Jill Toliver, a doctoral candidate in English at the City University of New York Graduate Center, says the Mellon undergraduate fellowship enabled her to use the research project she completed on the work of Sonia Sanchez’s poetry as the basis of her senior thesis at Spelman College.
“I was way ahead of my classmates on doing research for the senior thesis,” she says.
David Cort, who is completing a master’s degree in sociology from George Washington University in Washington this summer, says being a Mellon fellow put him in touch with advisers who counseled him on making a smooth transition from an undergraduate counseling psychology major at Oakwood College in Alabama to a graduate sociology student in demographic studies. Rather than jumping directly into a doctoral program in demography at a sociology department, Cort instead pursued a master’s degree. This fall, he will enroll in a demography doctoral program in the sociology department at the University of California-Los Angeles.

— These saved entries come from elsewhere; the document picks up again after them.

Output of a DFT surrogate for known or invented materials (not calculations)

Formula  Symmetry  Case  Method  Remark  Result
In<sub>11</sub>Ni<sub>2</sub>(110) surface  I-43m  -  ML-RPBE  -  E<sub>ad</sub> of C using RPBE 3.5 eV
BeMg<sub>2</sub>PN<sub>3</sub>O  P-1  F on the N site, in the growth that favours it most  ML-r2SCAN with HSE06 band edges  further charges may be stable  ΔH<sub>f</sub> (E<sub>F</sub> = E<sub>VBM</sub> + E<sub>g</sub>/2) 2.2 eV
hafnium disulfide (0001)/zinc orthostannate (001) [spinel (100)] junction, coincidence cell 2  -  -  ML-r2SCAN+rVV10 with HSE06 band edges  -  barrier height for holes going from the film to the substrate -0.2 eV
Cd(0001) on Zr-ended CaZrO3(010) (orthorhombic perovskite structure)  -  -  ML-r2SCAN+rVV10 with HSE06 band edges  -  electron injection barrier 2.0 eV
Al<sub>2</sub>CuV<sub>3</sub>  P4/mmm  -  ML-r²SCAN  -  formation energy -0.2 eV per atom
amorphous GeO<sub>2</sub>-Bi<sub>2</sub>O<sub>3</sub>-CaO (molar ratio 77.6:9.3:13.1)  -  -  ML-r2SCAN+rVV10  a learned potential made the glass  mass per unit volume 4.8 g/cc
BiAgPd<sub>5</sub>  P4/mmm  -  ML-r²SCAN  -  intraband plasma frequency 5.2 eV
purple plague (111)/ML arsenene junction  -  -  ML-r2SCAN+rVV10 with HSE06 band edges  this method failed a lab check  electron injection barrier 0.6 eV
At the ML-r2SCAN+rVV10 level, R-3m Sr3V2O8(01-12) on F-43m GaAs(100), fit 2 (remark: this method failed a lab check) shows a work of separation (WoS) of 0.80 J m⁻².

2L-CuS2I; ML-r2SCAN+rVV10 (remark: this method failed a lab check); work of adhesion (Wad): 0.274 J m⁻²
2L-Au2Se3O10; ML-r2SCAN+rVV10 (remark: this method failed a lab check); work of adhesion (Wad): 0.396 J m⁻²
bilayer TaRhTe4; ML-r2SCAN+rVV10 (remark: this method failed a lab check); work of adhesion (Wad): 0.356 J m⁻²
2L-Ta2PtSe6; ML-r2SCAN+rVV10 (remark: this method failed a lab check); work of adhesion (Wad): 0.343 J m⁻²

# A fitted model's guesses (not first-principles results)

crystal & symmetry & system & functional & remark & result \\
\hline
tetragonal GaAlS3 & P4mm & - & ML-HSE06 hybrid DFT & - & predicted band gap 2.26 eV \\
Fddd RuAl2(001) on R-3m KDyS2(10-14) & - & - & ML-r2SCAN+rVV10 with HSE06 band edges & 4f levels left out & valence band lineup (RuAl2 measured from KDyS2) 2.48 eV \\
tetragonal ordered Mg2Ge0.5Si0.5 & P4/mmm & - & ML-r2SCAN meta-GGA & - & ΔEf -0.29 eV per atom \\
Co2FeAl(100) (Fm-3m)/BaZnF4(110) (Cmc21) Schottky contact & - & - & ML-r2SCAN+rVV10 with HSE06 band edges & this method failed a lab check & n-SBH 2.24 eV \\
amorphous 71.8SiO2–17.3Al2O3–7.1Ta2O5–3.8Y2O3 (mol%) & - & - & ML-r2SCAN meta-GGA & a learned potential made the glass & ΔEf -3.00 eV per atom \\
monoclinic GdCr16ScGa6O36 & Cm & - & ML-r2SCAN meta-GGA & - & bulk elastic modulus 199 GPa \\
Fe4Zr3TiO12 & P-1 & - & ML-r2SCAN+rVV10, without spin-orbit coupling, averaged at 300 K, over all directions & - & average hole effective mass 27.1 mₑ \\
Ni2Si(100) (Pnma)/HgF2(110) (Fm-3m) Schottky contact & - & - & ML-r2SCAN+rVV10 with HSE06 band edges & this method failed a lab check & n-SBH -0.14 eV \\
TiAs2S & P21/m & - & ML-r2SCAN+rVV10 & - & bulk elastic modulus 71 GPa \\
cubic Zr4O7F & P-43m & - & ML-HSE06 hybrid DFT & - & predicted band gap 0.05 eV \\
Ca2AgCu2 & Immm & (112) surface & ML-RPBE & - & energy of sulfur adsorption with the revised Perdew–Burke–Ernzerhof (RPBE) functional -2.14 eV \\
tetragonal Zr2Ag2Ga & P4/mbm & (301)-oriented surface & ML-r2SCAN meta-GGA & - & E_vac − EF 3.95 eV \\
RbNaZn3O4 & Cm & Rb vacancy & ML-HSE06 hybrid DFT & further charges may be stable & trap level Et − Ev (+/0) 0.02 eV \\
ThIrSn & F-43m & at 300 K & ML-r2SCAN meta-GGA & - & kL (no isotope scattering) 3.9 W/m-K \\
YPd3 on top of ZnO(10-10) & - & - & ML-r2SCAN with HSE06 band edges & this method failed a lab check & n-SBH -0.24 eV \\
Na3AcSc2Se3O3 & P4/nmm & (111) surface & an ML model of the study of adsorption in HSE06+D4 (starting from r2SCAN's structures) & - & adsorption energy of fluorine from HSE06 with the D4 dispersion correction -0.72 eV \\
monoclinic K2GaAlSe4 & C2/c & Ga-on-Se antisite defect, defect formation energy minimized over growth conditions & ML-r2SCAN+rVV10 with HSE06 band edges & further charges may be stable & E_form (EF at midgap) 2.41 eV \\
W3Ni on top of HfSiO4 & - & - & ML-r2SCAN meta-GGA & a learned potential made the glass; this method failed a lab check & WF_eff 4.32 eV \\
Sr2(NO3)(OH)3 & P-62m & La on Sr's site & ML-DD-RSH-CAM & further charges may be stable & trap level Et − Ev (+/0) 5.74 eV \\
Ca3Ti2O7(100) (Cmc21)/ThOTe(001) (P4/nmm) heterointerface & - & - & ML-r2SCAN+rVV10 with HSE06 band edges & - & valence band lineup (Ca3Ti2O7 measured from ThOTe) -0.28 eV \\
amorphous Ge14Si10Te76 & - & - & ML-r2SCAN+D3 & a learned potential made the glass & ΔEf 0.06 eV per atom \\
tetragonal Cs2Ba2AsSb & P4mm & 300 K & ML-r2SCAN+rVV10 & - & kL (no isotope scattering) 0.63 W/m-K \\
trigonal Y3Mg3TaSi2O14 & P321 & - & ML-r2SCAN meta-GGA & - & ε(0) 21.4 \\
bilayer GaNH3F3 & - & - & ML-r2SCAN+rVV10 & this method failed a lab check & work of adhesion (Wad) 0.538 J/m^2 \\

Estimates from a network trained on simulations for known or invented materials:

At the ML-r2SCAN level, a neutral missing S atom (v_S) in CaGaS [No. 187] (S-rich) shows a defect formation enthalpy ΔHf of 4.13 eV.
According to ML-r2SCAN, a neutral N vacancy in CdHf6N4 [Cmcm] (N-rich) has a defect formation enthalpy ΔHf of 3.58 eV.
According to ML-r2SCAN, a neutral missing N atom (v_N) in YScWN4 [No. 62] (N-rich) has a defect formation enthalpy ΔHf of 3.20 eV.
According to ML-r2SCAN, a neutral missing Pt atom (v_Pt) in NaLaPt [No. 164] (Pt-rich) has a defect formation enthalpy ΔHf of 2.43 eV.
According to ML-r2SCAN, a neutral missing S atom (v_S) in MgZn3S4 [No. 4] (S-rich) has a defect formation enthalpy ΔHf of 4.09 eV.
According to ML-r2SCAN, a neutral missing O atom (v_O) in CrTiMoO6 [No. 4] (O-rich) has a defect formation enthalpy ΔHf of 4.34 eV.
According to ML-r2SCAN, a neutral missing vanadium atom (Va_V) in trivanadium silicide [No. 223] (V-rich) has a defect formation enthalpy ΔHf of 2.48 eV.
At the ML-r2SCAN level, a neutral missing O atom (v_O) in La4Cu2O [No. 227] (O-rich) shows a defect formation enthalpy ΔHf of 6.49 eV.
According to ML-r2SCAN, a neutral Hf vacancy in HfNiZn [P-62m] (Hf-rich) has a defect formation enthalpy ΔHf of 3.44 eV.
According to ML-r2SCAN, a neutral Bi vacancy in Sr2Ni3Bi3 [P-6m2] (Bi-rich) has a defect formation enthalpy ΔHf of 1.74 eV.
According to ML-r2SCAN+rVV10, a neutral missing Se atom (v_Se) in BaHg2Se3 [No. 44] (Se-rich) has a defect formation enthalpy ΔHf of 1.35 eV.
At the ML-r2SCAN+rVV10 level, a neutral missing Pt atom (v_Pt) in Sc2PtSn [No. 225] (Pt-rich) shows a defect formation enthalpy ΔHf of 2.08 eV.
At the ML-r2SCAN level, a neutral Sc vacancy in K3Sc3PoSe5 [P21/m] (Sc-rich) shows a defect formation enthalpy ΔHf of 5.20 eV.
According to ML-r2SCAN, a neutral Si vacancy in Ti16Si7Ge7O2 [Cm] (Si-rich) has a defect formation enthalpy ΔHf of 2.13 eV.
According to ML-r2SCAN, a neutral missing Y atom (v_Y) in Y5Ag2Te [No. 140] (Y-rich) has a defect formation enthalpy ΔHf of 1.39 eV.
At the ML-r2SCAN level, a neutral missing In atom (v_In) in NaInSi2 [No. 19] (In-rich) shows a defect formation enthalpy ΔHf of 2.11 eV.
A fitted model's guesses for possibly hypothetical materials (not calculations):

At the ML model of a dielectric-dependent hybrid + spin-orbit coupling level, the AgSbO3/PbTiO3 interface grown on KTaO3(001) (remark: this method failed a lab check) shows an E_v(AgSbO3) - E_v(PbTiO3) of -0.50 eV.

At the ML model of a dielectric-dependent hybrid + spin-orbit coupling level, the PbZrxTi1−xO3 (x = 0.75)/Sr0.5Pb0.5Hf0.25Ti0.75O3 interface grown on SrTiO3(001) (remark: this method failed a lab check) shows an E_v(PbZr0.75Ti0.25O3) - E_v(Sr0.5Pb0.5Hf0.25Ti0.75O3) of 0.02 eV.

According to an ML model of a dielectric-dependent hybrid + spin-orbit coupling, the BaxPb1−xSnO3 (x = 0.5)/BiAlxY1−xO3 (x = 0.5) interface grown on KNb0.75Sb0.25O3(001) (remark: this method failed a lab check) has an E_v(Ba0.5Pb0.5SnO3) - E_v(BiAl0.5Y0.5O3) of -0.50 eV.

At the ML model of a dielectric-dependent hybrid + spin-orbit coupling level, LaGaO3/Ca0.5Pb0.5SnO3 on Sr0.5Pb0.5TiO3(001) (remark: this method failed a lab check) shows an E_v(LaGaO3) - E_v(Ca0.5Pb0.5SnO3) of -0.86 eV.

According to an ML model of a dielectric-dependent hybrid + spin-orbit coupling, β-In0.25Ga1.75O3/β-AlIn0.5Ga0.5O3 on β-Al1.25Ga0.75O3(010) (remark: this method failed a lab check) has an E_v(β-In0.25Ga1.75O3) - E_v(β-AlIn0.5Ga0.5O3) of 0.00 eV.

According to an ML model of a dielectric-dependent hybrid + spin-orbit coupling, the CaxPb1−xGeO3 (x = 0.5)/KTaO3 interface grown on LaLuO3(001) (remark: this method failed a lab check) has an E_v(Ca0.5Pb0.5GeO3) - E_v(KTaO3) of 0.75 eV.

According to an ML model of a dielectric-dependent hybrid + spin-orbit coupling, BaHf0.25Sn0.75O3/LaScO3 on BaTiO3(001) (remark: this method failed a lab check) has an E_v(BaHf0.25Sn0.75O3) - E_v(LaScO3) of -0.67 eV.

At the ML model of a dielectric-dependent hybrid + spin-orbit coupling level, the SrZrxHf1−xO3 (x = 0.75)/KTaO3 interface grown on Sr0.5Pb0.5SnO3(001) (remark: this method failed a lab check) shows an E_v(SrZr0.75Hf0.25O3) - E_v(KTaO3) of -0.47 eV.

At the ML model of a dielectric-dependent hybrid + spin-orbit coupling level, BiAlO3/SrTiO3 on NdGaO3(001) (remark: this method failed a lab check) shows an E_v(BiAlO3) - E_v(SrTiO3) of 0.47 eV.

At the ML model of a dielectric-dependent hybrid + spin-orbit coupling level, Sr0.5Pb0.5Zr0.75Ti0.25O3/KNbO3 on Ba0.5Pb0.5Zr0.5Sn0.5O3(001) (remark: this method failed a lab check) shows an E_v(Sr0.5Pb0.5Zr0.75Ti0.25O3) - E_v(KNbO3) of 0.44 eV.

At the ML model of a dielectric-dependent hybrid + spin-orbit coupling level, β-Al0.5In0.5GaO3/β-Al0.5Ga1.5O3 on β-Ga2O3(001) (remark: this method failed a lab check) shows an E_v(β-Al0.5In0.5GaO3) - E_v(β-Al0.5Ga1.5O3) of 0.20 eV.

According to an ML model of a dielectric-dependent hybrid + spin-orbit coupling, SrTiO3/BaSnO3 on Ba0.5Pb0.5TiO3(001) (remark: this method failed a lab check) has an E_v(SrTiO3) - E_v(BaSnO3) of 0.91 eV.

# ML estimates for real and hypothetical materials (not simulated directly)

ML-r²SCAN predicts that orthorhombic K3AuSn4 [Pmmn] has a r2SCAN high-frequency relative permittivity of 10.5.
ML-r²SCAN predicts that Cs2AgP2O7 [Cc] has a predicted band gap of 0.82 eV.
ML-r²SCAN predicts that triclinic SrSm6Hf3BeAs6F16 [P-1] has an electronic part of the relative permittivity (εel) of 6.90.
ML-r2SCAN+U predicts that the (110) surface of orthorhombic Ca2MoO4 [Cmce] has an ionization potential (IP) of 3.43 eV.
an ML model of the study of adsorption in HSE06 (starting from r2SCAN's structures) gives the (010) surface of monoclinic Sc5GeO5 [C2/m] an energy of sulfur adsorption with the Heyd–Scuseria–Ernzerhof (HSE06) functional of -2.21 eV.
ML-r2SCAN+rVV10 with HSE06 band edges gives Rh (111) on a β-NaFeO2-type MgSiN2 (100) substrate a Schottky barrier to the conduction band of 3.46 eV.
ML-r2SCAN with hybrid band edges gives a 4H-SiC channel with an a-Nb0.7Zr0.3O2.35 dielectric (remark: a learned potential made the glass; this method failed a lab check) a conduction-edge offset (insulator relative to the semiconductor) of -0.15 eV.
ML-r²SCAN gives largely disordered W3Os on amorphous ZrO2 with 4.5 O/nm² between them (remark: a learned potential made the glass; this method failed a lab check) an EWF of 4.41 eV.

Approximate values from a learned model for materials that may not exist

At the ML-DFT (r2SCAN) level, Sn2Ag3In4Al (P63/mmc) shows a predicted VBM–CBM gap of 0.0 eV.
According to ML-DFT (r2SCAN), the (11-20) surface of Ag4Pm2InAl (R-3m) has a surface energy γ of 1.1 J/m2.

{"formula": "TiHf6W5", "sg": "Immm", "case": "(101) surface", "xc": "ML-r2SCAN meta-GGA", "surface energy [J/m2]": 2.4}
{"formula": "Ba2CaN2", "sg": "Ibam", "case": "(101) surface", "xc": "ML-r²SCAN+rVV10", "surface energy [J/m2]": 0.6}
{"formula": "C2N2TaZr3", "sg": "No. 166", "case": "(10-11) surface", "xc": "ML-r2SCAN meta-GGA", "surface energy [J/m2]": 2.7}
{"formula": "Ca2O6RhTa", "sg": "No. 14", "case": "(001) surface", "xc": "ML-r2SCAN meta-GGA", "surface energy [J/m2]": 1.6}
{"formula": "BaV3NS4", "sg": "Cm", "case": "(010) surface", "xc": "ML-r2SCAN meta-GGA", "surface energy [J/m2]": 0.8}
{"formula": "Cr3GeN", "sg": "No. 63", "case": "(011) surface", "xc": "ML-r2SCAN meta-GGA", "surface energy [J/m2]": 1.6}
{"formula": "AsPS2Si2Ti", "sg": "No. 62", "case": "(100) surface", "xc": "ML-r²SCAN+rVV10", "surface energy [J/m2]": 0.2}
{"formula": "Bi4MnTe5", "sg": "No. 139", "case": "(114) surface", "xc": "ML-r²SCAN+rVV10", "surface energy [J/m2]": 0.4}
{"formula": "La2ZrTaReOs3", "sg": "Pmm2", "case": "(001) surface", "xc": "ML-r2SCAN meta-GGA", "surface energy [J/m2]": 1.4}
{"formula": "FrI3Pb", "sg": "No. 167", "case": "(01-18) surface", "xc": "ML-r²SCAN+rVV10", "surface energy [J/m2]": 0.2}
{"formula": "Fe7NiSb8Rh16", "sg": "P4/mnc", "case": "(111) surface", "xc": "ML-r2SCAN meta-GGA", "surface energy [J/m2]": 1.4}
{"formula": "Tb(SO3)F", "sg": "P21/m", "case": "(100) surface", "xc": "ML-r2SCAN meta-GGA", "surface energy [J/m2]": 0.5}
{"formula": "Na3FeS3", "sg": "P21/c", "case": "(212) surface", "xc": "ML-r2SCAN meta-GGA", "surface energy [J/m2]": 0.4}
{"formula": "Li5Sn2Bi5", "sg": "C2/m", "case": "(10-1) surface", "xc": "ML-r²SCAN+rVV10", "surface energy [J/m2]": 0.4}
{"formula": "Ca16Ga10Mg24Pt5", "sg": "No. 12", "case": "(001) surface", "xc": "ML-r2SCAN meta-GGA", "surface energy [J/m2]": 0.8}
{"formula": "Ni2STe", "sg": "No. 33", "case": "(100) surface", "xc": "ML-r2SCAN meta-GGA", "surface energy [J/m2]": 0.4}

Predictions of a model fitted to DFT for materials that may not exist:

Ag4SeO4(SO4) (space group P21/c) by ML-DFT (r2SCAN) -> V/N 14 Å³/atom
La2Rh3GaBi4 (space group P-4m2) by ML-DFT (r2SCAN) -> V/N 24 Å³/atom
Tl3Pb2PaS6 (space group Pm) by ML-r2SCAN+rVV10 -> V/N 27 Å³/atom
BaNaSF (space group P4/nmm) by ML-r2SCAN+rVV10 -> V/N 22 Å³/atom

Output of a DFT surrogate for possibly hypothetical materials (not calculations)

ML-r2SCAN+rVV10 gives Na2MgSnSe4 (space group P4/nbm) an effective hole mass of 1.11 mₑ.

Crystal & Symmetry & System & Method & Result \\
\hline
AlSi$_2$ & Fm-3m & Al and Si on each other's sites, charge: 0 & ML-r2SCAN meta-GGA & energy to exchange two nearby atoms 0.47 eV \\
CdSe(000-1) with a HfC overlayer & - & - & ML-r2SCAN meta-GGA & interface energy 0.06 J/m² \\
xilingolite (Bi$_2$Pb$_3$S$_6$) & - & - & ML-r2SCAN+rVV10 & electron effective mass 0.245 m_e \\
Cd$_2$HfSe$_2$S$_2$ & P4/m & - & ML-r2SCAN+rVV10 & electron effective mass 0.50 m_e \\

Predictions of a model fitted to DFT for materials that may not exist (not first-principles results):

rhombohedral Hf2AuCo3 (space group R-3m) by ML-r2SCAN -> visible transmittance T_vis at a film thickness of 10 nm 18 %
cubic MgIr2P (space group Fm-3m) by ML-r2SCAN -> ΔE_f with SOC -0.3 eV/atom
tetragonal SrPd2AlCu (space group P4/nmm) by ML-r2SCAN -> E_coh with spin-orbit coupling 4.0 eV/atom
tetragonal InBP2 (space group P-4m2) by ML-r2SCAN -> maximum clamped-film piezoelectric constant e_31,f 0.11 C/m2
Q: What does ML-r2SCAN+rVV10 give for the Ti-terminated Ti$_2$SnC(0001)–Au(111) interface (remark: this method failed a lab check)?
A: The ideal work of separation is 4.35 J/m2.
Sc₄Mg₃La₈Te₁₅ in P4/nmm, no. 129 by ML-r2SCAN+rVV10 => solar absorptance at zero transmittance 61.8 %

ML-r2SCAN+rVV10 with HSE06 band edges gives the Pd (100)–monolayer GeS interface (remark: this method failed a lab check) an electron barrier of 1.0 eV. ML-r2SCAN+rVV10 with HSE06 band edges gives the Ca₂N–monolayer BiOI interface (remark: this method failed a lab check) an electron barrier of -0.7 eV. ML-r2SCAN+rVV10 with HSE06 band edges predicts that the Zr (0001)–monolayer PtTe₂ interface (remark: this method failed a lab check) has an electron barrier of 1.0 eV. ML-r2SCAN+rVV10 with HSE06 band edges gives the Sn (100)–monolayer WSi₂N₄ interface (remark: this method failed a lab check) an electron barrier of 1.1 eV. ML-r2SCAN+rVV10 with HSE06 band edges gives the ZrSiTe–monolayer BiOI interface (remark: this method failed a lab check) an electron barrier of 0.1 eV. ML-r2SCAN+rVV10 with HSE06 band edges gives monolayer SnSe on Sb(01-12) (remark: this method failed a lab check) an electron barrier of 0.9 eV. ML-r2SCAN+rVV10 with HSE06 band edges gives the Ag (110)–monolayer ZrSe₂ interface (remark: this method failed a lab check) an electron barrier of 0.2 eV. ML-r2SCAN+rVV10 with HSE06 band edges predicts that monolayer ZrSe2 on Tl(0001) (remark: this method failed a lab check) has an electron barrier of 0.2 eV. ML-r2SCAN+rVV10 with HSE06 band edges predicts that the ZrSiS–monolayer PdS₂ interface (remark: this method failed a lab check) has an electron barrier of 0.8 eV. ML-r2SCAN+rVV10 with HSE06 band edges gives the Mo (100)–monolayer WSSe (Se side down) interface (remark: this method failed a lab check) an electron barrier of 0.8 eV. ML-r2SCAN+rVV10 with HSE06 band edges predicts that monolayer GeS on RuO2(110) (remark: this method failed a lab check) has an electron barrier of 1.5 eV. ML-r2SCAN+rVV10 with HSE06 band edges gives monolayer SnS2 on Td-MoTe2 (remark: this method failed a lab check) an electron barrier of 0.3 eV.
## Ca(111)–ilmenite-type ZnTiO3(0001) interface
ML-r2SCAN+rVV10 with HSE06 band edges results
Φ_Bn: 0.66 eV

## MnN4H8Cl2 in C2/m
ML-r2SCAN+rVV10 results
estimated band gap E_g: 3.09 eV

## a-SiO2/(Ge,Li)O_x/a-HfO2 (interlayer with Ge:Li = 50:50 and 3.6×10¹⁴ cations cm⁻²)
ML-r²SCAN results
remark: a learned potential made the glass; this method failed a lab check; the HfO2 is largely crystalline
threshold voltage shift: -0.546 V

## Ag (silver), Al in dilute solid solution
ML-r²SCAN results
solution energy relative to the elemental solute: -0.16 eV

## a-SiO2/a-HfO2 interface with Pr–Ho oxide interlayer (cation ratio 75:25)
ML-r²SCAN results
remark: a learned potential made the glass; this method failed a lab check; the HfO2 is largely crystalline
threshold voltage shift: -0.552 V

## Ba3Rh2Ge3 in Cmcm
ML-r²SCAN results
ΔH_f: -0.66 eV per atom

## Ti3Pt4Bi2As2 (301) surface in I-42m, from the bulk band edges
ML-r²SCAN results
IP: 4.54 eV

## BaHg in Pm-3m
ML-PBEsol with spin–orbit coupling results
room-temperature resistivity: 39.0 micro-ohm cm

## Zn2TeSe in P-4m2, Br on Se's site, in the growth that favours it most
ML-r2SCAN+rVV10 with HSE06 band edges results
remark: further charges may be stable
defect formation energy with E_F halfway between the VBM and CBM: 0.38 eV

## Sr(PF6)2 in P-4m2
ML-r2SCAN+rVV10 results
electron effective mass: 0.70 mₑ

## LaYTe3 in I422
ML-r2SCAN+rVV10 results
B_0: 46.6 GPa

## Ir in Ti at 750 K
ML-r²SCAN results
GB segregation free energy: -0.53 eV

## LiCa3Te4 in Pm-3m
ML-r2SCAN+rVV10 results
B_0: 37.4 GPa

## LiCuSiS3 in Cc
ML-r2SCAN+rVV10 results
effective hole mass: 1.68 mₑ

## monolayer phosphorene on Mo(110)
ML-r2SCAN+rVV10 with HSE06 band edges results
remark: this method failed a lab check
Φ_Bn: 0.61 eV

## K2Na3Sr5Bi2Sb3S15 in P21/c
ML-r2SCAN and r2SCAN+rVV10 results
high-frequency dielectric constant: 5.80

“I knew that going to a master’s program would make me more competitive in getting into a doctoral program. People in demography (at the undergraduate level) are coached very well before they get to the graduate programs. Getting the master’s at George Washington University has allowed me to get into a top program,” Cort says,
noting that the Mellon research project at Oakwood proved to be a
critical element of his undergraduate experience.
MATURITY COUNTS
Currently, 34 predominantly White colleges and universities and the 39 member schools of the United Negro College Fund participate in the program, which supports graduate study in fields where minorities are most underrepresented. Program officials say nearly 2,000 students since 1988 have been chosen as Mellon fellows.
For fellows who choose the graduate school route in a designated field, the Mellon foundation provides support in the form of research grants, undergraduate loan forgiveness assistance, and eligibility to participate in the annual conference and other Mellon events.
This year’s conference showcased the growth of the program over the past 13 years and individual success stories of its early participants, several of whom are now recent doctoral recipients beginning their first jobs. Signs of the program’s maturity are becoming highly evident as informal discussions about the recent doctorates are focusing on their forthcoming books and strategies for gaining academic tenure. The quality of the graduate and recent doctoral work by Mellon fellows is also getting noticed by senior scholars.
“These young scholars are thinking in ways that wasn’t being done 20 and 30 years ago,” says Dr. Trudier Harris.